Unraveling Rapid Mechanism and Nucleation Potential of Hydrogen Peroxymethyl Formate under Atmospheric Conditions

Abstract

Products from the reaction between Criegee intermediates (CH₂OO) and organic acids significantly contribute to the formation and growth of secondary organic aerosol (SOA). However, the reaction between CH₂OO and the simplest organic acid, formic acid (HCOOH), is still not well understood. Herein, quantum chemical calculations and Born–Oppenheimer molecular dynamics (BOMD) simulations were employed to investigate the CH₂OO + HCOOH reaction both in the gas phase and on the water microdroplet. The results show that HOOCH₂OCHO (HPMF) formation from the gaseous CH₂OO + HCOOH reaction is a barrierless process and can compete with HOCH₂OOH (HMHP) formation from H₂O-catalyzed CH₂OO hydrolysis, with a rate of 439 times higher at 15 km.

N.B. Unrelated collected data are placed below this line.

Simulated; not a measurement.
{"formula": "SrTaO3", "space_group": "P4/mbm", "property": "optical response and colour of a metal", "method": {"name": "r²SCAN", "program": "dft", "known_error": "In our tests on 21 metals, its reflectance near 633 nm missed the measured one by 4 percentage points in the median, but by 19 to 28 in copper, TiN and AuAl₂, and in an earlier test by 38 in VN."}, "notes": ["The spectrum is that of independent particles, without local fields or spin–orbit coupling. The free electrons' damping isn't calculated, but taken as 0.1 eV. The transitions between bands are smeared by 0.1 eV, and their lifetimes, which would smooth peaks and dips, are left out.", "A reflectance is a flat surface's at normal incidence, and the colour is that of its mirror reflection in daylight. They and ε are means over polarisations. The film is free-standing and has that mean ε, and the sunlight is AM1.5G. The sphere is far smaller than the wavelength, and a value for a range is a mean over photon energy. The dip is the lowest clear local minimum from 390 to 750 nm, and its place is only rough.", "The lowest plasmon is taken as the first energy at which ε₁ rises through zero with an ε₂ under 2, or under 5 if that zero is sharp. The strongest peak of energy loss can lie far higher."], "values": {"unscreened_plasma_energy_of_free_electrons_eV": 4.96, "polarisation_of_plasmon_and_onset": "none, as they are those of the mean ε", "lowest_plasmon_eV": 2.28, "interband_onset_eV": null, "width_of_clear_window_above_plasmon_eV": 0.08, "reflectance_percent": {"450 nm": 5, "550 nm": 18, "633 nm": 80, "650 nm": 84}, "permittivity_at_633_nm": {"ε1": -1.7, "ε2": 0.42}, "dip_in_reflectance": {"wavelength_nm": 420, "reflectance_percent": 2}, "interband_ε2": {"0.5 eV": 0.85, "0.75 eV": 0.27, "1 eV": 0.11, "1.25 eV": 0.06, "1.5 eV": 0.04, "2 eV": 0.15, "3 eV": 0.41, "5 eV": 0.39}, "plasmonic_quality_−ε1/ε2_at_633_nm": 4.1, "colour_CIELAB": {"L*": 61, "a*": 39, "b*": 51, "C*": 64}, "sunlight_absorbed_by_an_opaque_piece_percent": 35, "daylight_through_a_10_nm_film_percent": 90, "width_of_hyperbolic_range_eV": 0.0, "absorption_of_a_small_sphere_in_water_um2_per_um3": {"400 to 700 nm": 31, "700 to 1350 nm": 37}, "mean_interband_ε2_from_800_to_2500_nm": 0.2}, "structure": {"cell": {"a": 5.68, "c": 4.047}, "sites": [["Sr", "2c", 0, 0.5, 0.5], ["Ta", "2a", 0, 0, 0], ["O", "2b", 0, 0, 0.5], ["O", "4g", 0.2252, 0.7252, 0]], "relaxed_in": "r²SCAN", "starting_structure": "a calculated one from the Alexandria database"}, "ground_state": {"method": "r²SCAN", "program": "dft", "energy_above_hull_meV_per_atom": 72, "magnetic_order": "none"}, "notes_on_the_results": {"notes": ["The free electrons' plasma energy is 4.96 eV (4.9 across c and 5.1 along c). With the transitions between bands, the lowest plasmon lies at 2.28 eV, where the mean ε₁ rises through zero and ε₂, with the free electrons' part, is 1.1. By axis, the lowest plasmons are: 2.24 eV across c and 2.65 eV along c.", "Up to 8 eV, the mean ε₂ of the transitions between bands has local peaks of 1.0 at 2.5 eV, 1.1 at 4.6 eV and 6.9 at 7.2 eV. It is already over 1 at 0.3 eV, the lowest energy that is looked at, so no onset is given. But it falls under 1 higher up. Counting only energies below 5 eV, it stays there longest from 2.56 eV, and that stretch ends at 4.47 eV. It stays under 1 from the plasmon up to 2.36 eV, which is a clear window of 0.08 eV, less than the transitions are smeared by.", "Between 0.5 and 5 eV, a small sphere of it in water absorbs with its most prominent peak at 1.76 eV, where its cross-section for each volume is 344 μm² per μm³ and ε is −3.4 + 0.48i for the polarisation that absorbs most. The sphere's plasmon needs ε₁ near −3.5 and a small ε₂.", "From 2.24 eV to 2.64 eV, ε₁ is negative for one polarisation and positive for another. But to count as hyperbolic it has to be larger in size than ε₂ in both, and no such range is 0.05 eV wide. Within that stretch it comes nearest at 2.32 eV, where ε is 0.29 + 0.96i across c and −0.32 + 1.5i along c."]}, "run_times": {"this_property": ["r²SCAN single point with independent-particle optics (10 atoms, 448 k-points, 62 empty bands): 23 min on 4 vCPUs (AMD EPYC)."]}}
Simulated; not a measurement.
{"formula": "In6TeO12", "space_group": "R-3", "property": "point defect", "of": {"defect": "C on O's site", "site": ["O", "18f", 0.0272, 0.1839, 0.8842]}, "method": {"name": "HSE06 supercell at one k-point, with the atoms held where r²SCAN left them after a search in PBEsol, and corrected for its size", "program": "VASP 6.6.1, with our DFT code for the band gap and the permittivities, and pydefect 0.10.1 for the correction", "known_error": "Only two deep acceptors' levels were checked, which were 0.06 and 0.13 eV deeper than measured."}, "notes": ["The remaining notes are on the crystal's structure and ground state.", "The gap of an oxide of Zn, Cd, In or tetravalent Sn in r²SCAN is often half the real one."], "caution": "Some of these results are doubtful; see the notes after them.", "structure": {"cell": {"a": 9.479, "c": 9.016}, "sites": [["In", "18f", 0.0361, 0.2507, 0.6447], ["Te", "3a", 0, 0, 0], ["O", "18f", 0.0221, 0.2207, 0.3962], ["O", "18f", 0.0272, 0.1839, 0.8842]], "relaxed_in": "r²SCAN", "starting_structure": "a calculated one from the Materials Project"}, "values": {"host_band_gap_eV": 2.87, "stable_charges": [4, 3, 2, 1, 0], "further_charges_may_be_stable": true, "transition_levels": [{"charges": "+4/+3", "above_valence_band_eV": 2.65, "below_conduction_band_eV": 0.22, "kind": "shallow donor"}, {"charges": "+3/+2", "above_valence_band_eV": 2.75, "below_conduction_band_eV": 0.12, "kind": "shallow donor"}, {"charges": "+2/+1", "above_valence_band_eV": 2.81, "below_conduction_band_eV": 0.06, "kind": "shallow donor"}, {"charges": "+1/0", "above_valence_band_eV": 2.86, "below_conduction_band_eV": 0.01, "kind": "shallow donor"}]}, "ground_state": {"method": "r²SCAN", "program": "our DFT code", "energy_above_hull_meV_per_atom": 4, "magnetic_order": "none"}, "notes_on_the_results": {"notes": ["Charges from +4 to −2 were calculated, in a supercell of 76 atoms whose images lie 9.5 Å apart. There, at one mean-value k-point, away from Γ, VASP relaxed 26 defect structures with PBEsol, and then, with r²SCAN, the best at each charge that the defect held. A relaxation stops, often at its first step in the second functional, once it is predicted to gain under 4 meV more in the first or 8 meV in the second, and that gain is counted. One that runs out of steps may have up to 50 meV left. The size correction (after Kumagai and Oba) uses a static permittivity of 14.0 to 15.0 by axis. Of two sites it is on the one that is lowest at a charge of −2, by 1.00 eV in PBEsol. Its other charges were started only there, and on another site its levels may differ.", "VASP then ran HSE06 on two of the defect's structures and on the perfect cell, with the atoms held. Those are the states that were stable in r²SCAN or might become so, and the hybrid hasn't tested any other charge. The valence-band top is the perfect cell's highest level, moved by r²SCAN's step from its k-point to the true top, and the gap of 2.9 eV is HSE06's by our DFT code. These values leave out spin–orbit coupling, which hardly changes the ground state's gap.", "As the Fermi level rises through the gap, the defect's charge goes from +4 to +3, then +2, then +1, then 0. (+4/+3) is shallow: no deeper state of its electron was found, and a hydrogen-like model with a calculated band mass of 0.22 free-electron masses binds it by roughly 0.22 eV. (+3/+2) is shallow: no deeper state of its electron was found, and a hydrogen-like model with a calculated band mass of 0.22 free-electron masses binds it by roughly 0.12 eV. (+2/+1) is shallow: no deeper state of its electron was found, and a hydrogen-like model with a calculated band mass of 0.22 free-electron masses binds it by roughly 0.055 eV. (+1/0) is shallow: no deeper state of its electron was found, and a hydrogen-like model with a calculated band mass of 0.22 free-electron masses binds it by roughly 0.014 eV. No negative state was found to be stable in the gap.", "Counting from the valence-band top, the study from r²SCAN's energies, in the same gap, has (+4/+3) shallow, about 0.22 eV from the conduction-band bottom by a hydrogen-like model; (+3/+2) shallow, about 0.12 eV from the conduction-band bottom by a hydrogen-like model; (+2/+1) shallow, about 0.055 eV from the conduction-band bottom by a hydrogen-like model; (+1/0) shallow, about 0.014 eV from the conduction-band bottom by a hydrogen-like model.", "At a charge of +4, it has 4 O at 1.37 to 1.46 Å, where O had 1 Te at 1.94 Å and 2 In at 2.24 to 2.30 Å (of which 2 In are now 2.92 to 4.88 Å away and 1 Te is now 2.65 Å away), and lies 2.6 Å off the site, and one O atom has moved 1.1 Å off its site.", "In HSE06 some of the charge is in a band at a charge of +3, so that state is left out.", "These further numbers aren't settled. A state at a charge of +3 isn't counted, since some of the charge is in a band. If it is counted, then by HSE06's own states, at +4 and +3, (+4/+3) lies 0.78 eV inside the conduction band. The energy of so spread an electron depends on the cell. At its one k-point, the perfect crystal's lowest empty level lies 0.98 eV above the conduction-band bottom, and the electron gains up to 0.14 eV by exchange with itself.", "No charge more positive than +4 was calculated, though it may reach one, so a level may be missing. At a charge of +4 it has moved so far that it is really an interstitial beside a vacancy. Only the nearest neighbours are listed, so longer bonds may be left out.", "A shallow level's depth isn't the hybrid's own, since the model takes its mass and permittivity from the study in r²SCAN. HSE06 often makes so wide a gap too narrow, by a few tenths of an eV or, in the widest, by over 2 eV, so levels may lie further from one edge or both than is given, and one just inside the true gap may be missed."]}, "run_times": {"this_property": ["Our DFT code, HSE06 single point with band energies (19 atoms, 54 k-points, bands at 2 k-points): 71 s on 16 vCPUs (AMD EPYC).", "Our DFT code, r²SCAN single point with band energies (19 atoms, 100 k-points, bands at 4 k-points): 13 s on 4 vCPUs (AMD EPYC).", "Our DFT code, r²SCAN DFPT Γ-point phonons, permittivity and Born charges with their ground state (19 atoms, 81 k-points, further k-points of its own for the field's response): 58 s on 16 vCPUs (AMD EPYC).", "pydefect, finite-size charge corrections, 28 runs: 2 to 3 s each on 4 vCPUs, summing to 79 s.", "Its runs, timed or not, include those on the perfect crystal, and the semilocal search for the defect's structures."]}}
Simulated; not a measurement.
{"formula": "Ni5Zn2Ge", "space_group": "I4/mmm", "property": "relaxed structure and formation energy", "method": {"name": "r²SCAN", "program": "dft", "known_error": "On alloys and other crystals with few anions or none in our tests, it missed measured formation enthalpies by 0.05 eV per atom and volumes by 1.5% on average. Its competing phases and elements may have used one too. Put on one zero, their energies agreed within 0.13 meV per atom in nine of ten, but about one magnetic run in fifty ended in another state."}, "notes": ["A learned potential took the relaxation's first steps, and DFT finished it. No distortion of lower symmetry was looked for, except any that an order of spins or orbitals brings, so the crystal may be unstable against one.", "The hull is built from a list of measured and predicted phases of these elements, in the same method. Most of those were relaxed by a learned potential and then loosely by DFT, which in a few left the potential's cell as it was.", "In our tests the cohesive energies of 22 transition metals missed by 0.4 eV per atom on average, and a compound carries its elements' errors in proportion.", "The states at the Fermi level are averaged over about 0.1 eV.", "A label such as Ni1 counts that element's sites, in the structure's order.", "The formation energy is relative to ferromagnetic fcc Ni, hcp Zn and diamond Ge.", "Our list of phases has no other structure of this formula, so none was compared."], "values": {"formation_energy_eV_per_atom": -0.214, "energy_above_hull_meV_per_atom": 35, "cohesive_energy_eV_per_atom": 3.97, "band_gap_eV": 0.0, "states_at_fermi_level_per_eV_per_atom": 0.53, "unenhanced_sommerfeld_coefficient_mJ_per_K2_per_mol_of_atoms": 1.25, "density_g_per_cm3": 9.11, "volume_Å3_per_atom": 11.32, "magnetic_order": "none", "dimensions_of_bonding": 3, "is_polar": false, "nearest_neighbours_Å": {"Ni–Ge": 2.46, "Ni–Ni": 2.46, "Ni–Zn": 2.48}, "neighbours": {"Ni1": "8 Ni at 2.46 Å and 4 Ge at 2.61 Å [cuboctahedron]", "Ni2": "6 Ni (2 at 2.46 and 4 at 2.61 Å), 2 Ge at 2.46 Å and 4 Zn (2 at 2.48 and 2 at 2.53 Å) [cuboctahedron]", "Zn": "8 Ni (4 at 2.48 and 4 at 2.53 Å) and 4 Zn at 2.61 Å [cuboctahedron]", "Ge": "12 Ni (8 at 2.46 and 4 at 2.61 Å) [cuboctahedron]"}, "shortest_distances_of_other_pairs_Å": {"Zn–Ge": 3.37, "Ge–Ge": 3.69}, "lowest_mixture_of_other_formulas": [{"formula": "Ni3Ge", "space_group": "Pm-3m", "share_of_atoms": 0.5, "formation_energy_eV_per_atom": -0.244, "structure_is_from": "the Materials Project"}, {"formula": "NiZn", "space_group": "P4/mmm", "share_of_atoms": 0.5, "formation_energy_eV_per_atom": -0.254, "structure_is_from": "the Materials Project"}], "energy_above_that_mixture_meV_per_atom": 35}, "structure": {"cell": {"a": 3.687, "c": 13.321}, "sites": [["Ni", "2a", 0, 0, 0], ["Ni", "8g", 0, 0.5, 0.1223], ["Zn", "4e", 0, 0, 0.2473], ["Ge", "2b", 0, 0, 0.5]], "relaxed_in": "r²SCAN", "before_relaxation": {"source": "a calculated one from the Alexandria database", "space_group": "I4/mmm", "cell": {"a": 3.733, "c": 13.54}, "sites": [["Ni", "2a", 0, 0, 0], ["Ni", "8g", 0, 0.5, 0.122], ["Zn", "4e", 0, 0, 0.2472], ["Ge", "2b", 0, 0, 0.5]]}}, "notes_on_the_results": {"notes": ["The relaxed crystal is itself among the listed phases, one from Alexandria.", "No lower state came from starting with parallel or opposed spins."]}, "run_times": {"relaxation_and_ground_state": ["The learned potential PET-OMat, first guess at the structure, which DFT may not use (8 atoms): 10 s on 4 vCPUs (AMD EPYC).", "r²SCAN single point, 9 runs: from 5 s (8 atoms, 392 k-points, light settings) to 30 s (16 atoms, 196 k-points, spin-polarised, light settings) on 4 vCPUs (AMD EPYC), summing to 1.8 min.", "r²SCAN single point, 2 runs (16 atoms, spin-polarised, light settings): 16 s (200 k-points) and 28 s (288 k-points) on 16 vCPUs (AMD EPYC).", "r²SCAN relaxation (8 atoms, 400 k-points, 6 steps): 14 s on 4 vCPUs (AMD EPYC).", "r²SCAN single point with band energies (8 atoms, 512 k-points, bands at 223 k-points): 14 s on 4 vCPUs (AMD EPYC).", "Together these used 21 vCPU-minutes."]}}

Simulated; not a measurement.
{"formula": "Mn2P2O7", "space_group": "C2/m", "property": "relaxed structure and ground state", "method": {"name": "PBE", "program": "dft", "in_general": "The crystal is relaxed with density functional theory in a plane-wave PAW code, using PBE, a GGA functional, with spin. DFT starts from a learned potential's guess (PET-MAD or PET-OMat) where that lies near the starting structure, and from the starting structure too where the guess goes far. A few collinear magnetic orders are tried wherever a moment survives, and the relaxation keeps the starting symmetry unless such an order lowers it. All this is at 0 K, for perfectly ordered crystals, without zero-point energy, spin–orbit coupling, a Hubbard U or long-range dispersion forces."}, "structure": {"cell": {"a": 6.721, "b": 8.633, "c": 4.603, "beta": 103.28}, "sites": [["Mn", "4g", 0, 0.3099, 0], ["P", "4i", 0.215, 0, 0.4068], ["O", "2c", 0, 0, 0.5], ["O", "4i", 0.3742, 0, 0.7066], ["O", "8j", 0.223, 0.148, 0.2233]], "relaxed_in": "PBE", "starting_structure": "a calculated one from the Materials Project", "before_relaxation": {"space_group": "C2/m", "cell": {"a": 6.617, "b": 8.546, "c": 4.537, "beta": 102.53}, "sites": [["Mn", "4g", 0, 0.3089, 0], ["P", "4i", 0.2167, 0, 0.4089], ["O", "2c", 0, 0, 0.5], ["O", "4i", 0.3733, 0, 0.7079], ["O", "8j", 0.2259, 0.1477, 0.2252]]}}, "values": {"volume_Å3_per_atom": 11.81, "density_g_per_cm3": 3.63, "formation_energy_eV_per_atom": -1.951, "band_gap_eV": 2.56, "least_direct_gap_eV": 2.56, "magnetic_order": "antiferromagnetic", "net_spin_moment_μB_per_formula_unit": 0.0, "largest_atomic_spin_moment_μB": 4.15}, "notes_on_the_results": {"notes": ["Relaxed Mn₂P₂O₇: space group C2/m, 11 atoms in the primitive cell, 11.81 Å³ per atom, 3.63 g/cm³", "Neighbours: Mn has 6 O (2 at 2.13, 2 at 2.17 and 2 at 2.35 Å). P has 4 O (3 at 1.54 and 1 at 1.60 Å). O1 has 2 P at 1.60 Å (180° apart). O2 has 1 P at 1.54 Å and 2 Mn at 2.17 Å. O3 has 1 P at 1.54 Å and 2 Mn at 2.13 and 2.35 Å. The shortest Mn–Mn distance is 3.28 Å.", "Formation energy: −1.951 eV per atom, from α-Mn (space group I-43m, taken as ferrimagnetic, unlike the real metal), black P (space group Cmce; measured enthalpies start from red P or else from white P, which lies higher) and O₂ molecules.", "Magnetism: antiferromagnetic, with no net moment. Spins are opposed in all of the Mn–Mn pairs at 3.28 Å and in all at 3.52 Å. The moments within atomic spheres, whose radii are about 0.4 of each atom's shortest bond and so grow with it, are Mn ±4.15 μB.", "This is the lowest state found from 12 collinear starts. On the structure relaxed from parallel spins, rougher runs with fewer k-points give the states these energies in meV per Mn, by the share of Mn–Mn pairs that are opposed: this order (all at 3.31 Å, all at 3.51 Å and all at 4.60 Å), −14.1; all at 3.31 Å, none at 3.51 Å and none at 4.60 Å, −11.8; all at 3.31 Å, all at 3.51 Å and none at 4.60 Å, −11.6; all at 3.31 Å, half at 3.51 Å and none at 4.60 Å, −9.1; parallel, 0. With each relaxed and with the full k-points, this state lies 14.6 meV per Mn below parallel spins. The list leaves out further states, from −8.7 up.", "Band gap (PBE): 2.56 eV, direct. That is in the zone of the magnetic cell, which is twice as large as the crystal's primitive cell and folds its bands."]}, "run_times": {"this_calculation": ["PBE single point, 15 runs (spin-polarised): from 4 s (11 atoms, 48 k-points, light settings) to 10 s (11 atoms, 288 k-points) on 4 vCPUs, summing to 88 s.", "PBE single point (22 atoms, 144 k-points, spin-polarised): 7 s on 16 vCPUs (AMD EPYC).", "PBE relaxation (11 atoms, 80 k-points, spin-polarised, 7 steps): 9 s on 4 vCPUs (AMD EPYC).", "PBE relaxation (22 atoms, 144 k-points, spin-polarised, 5 steps): 39 s on 16 vCPUs (Intel Xeon).", "PBE single point with band energies, 2 runs (22 atoms, 144 k-points, spin-polarised): 7 s (bands at 5 k-points) and 49 s (bands at 75 k-points) on 16 vCPUs.", "Together these used 34 vCPU-minutes."]}}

We also find that both H₂O-mediated HPMF formation and HCOOH-mediated HMHP formation occur rapidly on the water microdroplet, with their rate 3 orders of magnitude faster than the gas-phase reaction. Notably, the produced HPMF was stable and can form larger clusters with sulfuric acid, ammonia, and water molecules, potentially facilitating atmospheric new particle formation (NPF). These findings will not only elucidate the potential loss route of CH₂OO in rainforest and urban polluted regions but will also help us better understand the role of Criegee intermediates in the SOA formation.